To best-selling “Good to Great” author Jim Collins, the most challenging times for businesses are the good ones.

Question - How do you bounce back after a downturn?   

Jim Collins: My colleague Morton Hansen and I have been doing a research project for the last seven, eight, nine years.  It’s not yet published.  It will be our next book.  But it really looks at the question of why do some become great when the world really spins out of control, when it’s an uncertain and unforgiving environment, characterized by immense amount of tumult.  This is one of those times of tumult.  And by the way tumult will remain.  Prosperity will return.  Uncertainty will remain.  Prosperity will return.  Unforgiving environments will remain.  Prosperity will return. 

One of the most unforgiving forms of an environment of business are good times because in difficult times it’s the economy that gets you.  In good times it’s your competitors that get you.  So either way, it’s a tough time.  Now here’s what’s interesting, when we do that analysis what’s very clear is that those who win are as fanatically disciplined in prosperity as they are in times of set back.  And the losers, the comparisons, the mediocres, the ones who never become great, they’re the ones who, “Oh, you know, times are good again and we’re going to be, we can afford to be less disciplined and we can begin to bleed around the edges.” 
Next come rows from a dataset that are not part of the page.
[r2SCAN meta-GGA] intermetallic TiNb14Pt in Cmmm: magnitude of the Ti spin magnetic moment with spin-orbit coupling = 0.62 Bohr magnetons, total spin magnetization with SOC = 1.67 μB per formula unit
[r2SCAN meta-GGA] intermetallic TaCoAu2 in P4mm: magnitude of the Co spin magnetic moment with spin-orbit coupling = 1.79 Bohr magnetons
[r2SCAN+U+rVV10] Fe1 O8 P2 Sb1 in P21/m: magnitude of the Fe spin magnetic moment with spin-orbit coupling = 3.93 Bohr magnetons
[r2SCAN meta-GGA] intermetallic Hf2VZn in P4/mmm: magnitude of the V spin magnetic moment with spin-orbit coupling = 2.26 Bohr magnetons
[r2SCAN meta-GGA] intermetallic WCrCoIr in Pmmm: magnitude of the W spin magnetic moment with spin-orbit coupling = 0.28 Bohr magnetons, magnitude of the Cr spin magnetic moment with spin-orbit coupling = 2.05 Bohr magnetons, magnitude of the Co spin magnetic moment with spin-orbit coupling = 0.93 Bohr magnetons, total spin magnetization with SOC = 0.95 μB per formula unit
[r2SCAN+rVV10] RbAgNpTe3 in Cmcm: magnitude of the Np spin magnetic moment with spin-orbit coupling = 3.17 Bohr magnetons
[r2SCAN+U] NaLiWCl6 in P-31c: magnitude of the W spin magnetic moment with spin-orbit coupling = 1.23 Bohr magnetons
[r2SCAN+U] lead indium neptunium chloride PbInNpCl6 in P-31c: magnitude of the Np spin magnetic moment with spin-orbit coupling = 3.58 Bohr magnetons, total spin magnetization with SOC = 3.88 μB per formula unit
[r2SCAN+U+rVV10] cesium manganese indium iodide CsMnInI4 in P21/m: magnitude of the Mn spin magnetic moment with spin-orbit coupling = 4.48 Bohr magnetons
[r2SCAN meta-GGA] YTa2Fe3 in P4/mmm: magnitude of the Fe spin magnetic moment with spin-orbit coupling = 1.51 Bohr magnetons, total spin magnetization with SOC = 1.17 μB per formula unit
[r2SCAN meta-GGA] intermetallic MnPt3Cu in Cmcm: magnitude of the Mn spin magnetic moment with spin-orbit coupling = 3.91 Bohr magnetons
[r2SCAN+U] manganese protactinium oxide MnPaO3 in R-3c: magnitude of the Mn spin magnetic moment with spin-orbit coupling = 3.97 Bohr magnetons, magnitude of the Pa spin magnetic moment with spin-orbit coupling = 0.66 Bohr magnetons, total spin magnetization with SOC = 4.05 μB per formula unit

Calculated properties

Task: estimate the r2SCAN+rVV10 result for WCl5 adsorbed on Si(100)-(2×1), with one H on each dimer atom (coverage 0.85 per nm², intact).
Answer: net atoms-in-molecules (Bader) charge on the adsorbate -0.19 e, E$_{vac}$(after adsorption) − E$_{vac}$(before adsorption) 0.64 eV and adsorbate magnetic moment, Hirshfeld spin analysis, magnitude 0.99 Bohr magnetons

NaPrTe2 [R-3m] by r2SCAN+rVV10 -> density ρ 5.22 g cm⁻³, energy above the lowest-energy combination of other phases -68 meV/atom
Sc3NiZn2N [Fd-3m] by r²SCAN -> density ρ 5.44 g cm⁻³, energy above the lowest-energy combination of other phases 58 meV/atom, cohesion energy 4.38 eV per atom, DOS(E_F) 0.75 per eV per atom
Rb2BiSbTe4 [R-3m] by r2SCAN+rVV10 -> density ρ 5.59 g cm⁻³, energy above the lowest-energy combination of other phases 1 meV/atom, cohesion energy 2.79 eV per atom
MoTe [P63/m], no spin by r²SCAN -> density ρ 4.24 g cm⁻³, cohesion energy 4.21 eV per atom
CdZn2Sn3O9 [P3c1] by r²SCAN -> density ρ 7.06 g cm⁻³, energy above the lowest-energy combination of other phases 42 meV/atom, cohesion energy 4.31 eV per atom
Hg2HfSe2 [P-3m1] by r2SCAN+rVV10 -> density ρ 9.10 g cm⁻³, energy above the lowest-energy combination of other phases 48 meV/atom, cohesion energy 3.59 eV per atom
Nb14IrAl6C7 [P63/m] by r²SCAN -> density ρ 7.07 g cm⁻³, energy above the lowest-energy combination of other phases 71 meV/atom, cohesion energy 6.71 eV per atom, DOS(E_F) 0.41 per eV per atom
GeSi3H2Br2 [Pm] by r2SCAN+rVV10 -> density ρ 3.02 g cm⁻³, energy above the lowest-energy combination of other phases 92 meV/atom, cohesion energy 3.47 eV per atom
Ce6NbO12 [R-3] by r²SCAN -> density ρ 6.48 g cm⁻³, energy above the lowest-energy combination of other phases -15 meV/atom, cohesion energy 7.03 eV per atom, DOS(E_F) 0.92 per eV per atom
Sc3SbS6 [C2/m] by r²SCAN -> density ρ 3.27 g cm⁻³, energy above the lowest-energy combination of other phases 46 meV/atom, cohesion energy 4.91 eV per atom
Nd3Mn4Sn4 [Immm] by r²SCAN -> density ρ 7.16 g cm⁻³, energy above the lowest-energy combination of other phases -19 meV/atom, DOS(E_F) 0.52 per eV per atom
K5Nb12O32 [P2/m] by r²SCAN -> density ρ 4.09 g cm⁻³, energy above the lowest-energy combination of other phases 16 meV/atom, cohesion energy 6.34 eV per atom, DOS(E_F) 0.10 per eV per atom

No, no, no.  The ones who actually do great over time, they impose even more ferocious discipline during the good times because the bad times will always come again.  And they’re going to come again, and again, and again, and again, and again.  And if you’re the one that was disciplined when that time comes you can take advantage of it.  You can then be the one that spurts ahead of others who were less disciplined in the good times.

 

Question - Why do companies over-hire during boom times?

Jim Collins: The critical question is not how many people you have or what your head count is.  The critical question is do you have all of your key seats filled with the right people?  And do you have the discipline to make sure that no key seat you have compromised and put somebody who is not a right person in that seat. 

Now what happens in downturns like this is that they become a time when people begin to distinguish between the right people on their bus and maybe some of the people who weren’t the right people on the bus.  And so it’s not a matter of the number of people on the bus, it’s do you have the right people?  You have 10 of the right people, they can do what 50 of the not right people or more can do.  And so the critical question is never what’s the head count, do we have enough people, do we have too few people.  It’s do you have the right people and do you have the right people in key seats.  And that’s a discipline in good times and bad times.  Again, going back to the discipline in good times, it means that in good times when you’re growing really fast you do not break Packard’s law.

We wrote about Packard’s law in both Good to Great and in How the Mighty Fall.  Packard’s law goes like this.  It’s named after David Packard, the founder of Hewlett Packard.  "If you allow growth in revenues, growth in scale, growth in new adventures to exceed your ability to have enough of the right people in the key seats to execute on that growth brilliantly, you will fall."

And so when good times come, when there’s a robust growth period again, and there will be the critical question, the critical throttle on growth is having enough of the right people to execute that growth brilliantly.  If you then start adding wrong people just to absorb growth you’re becoming undisciplined again.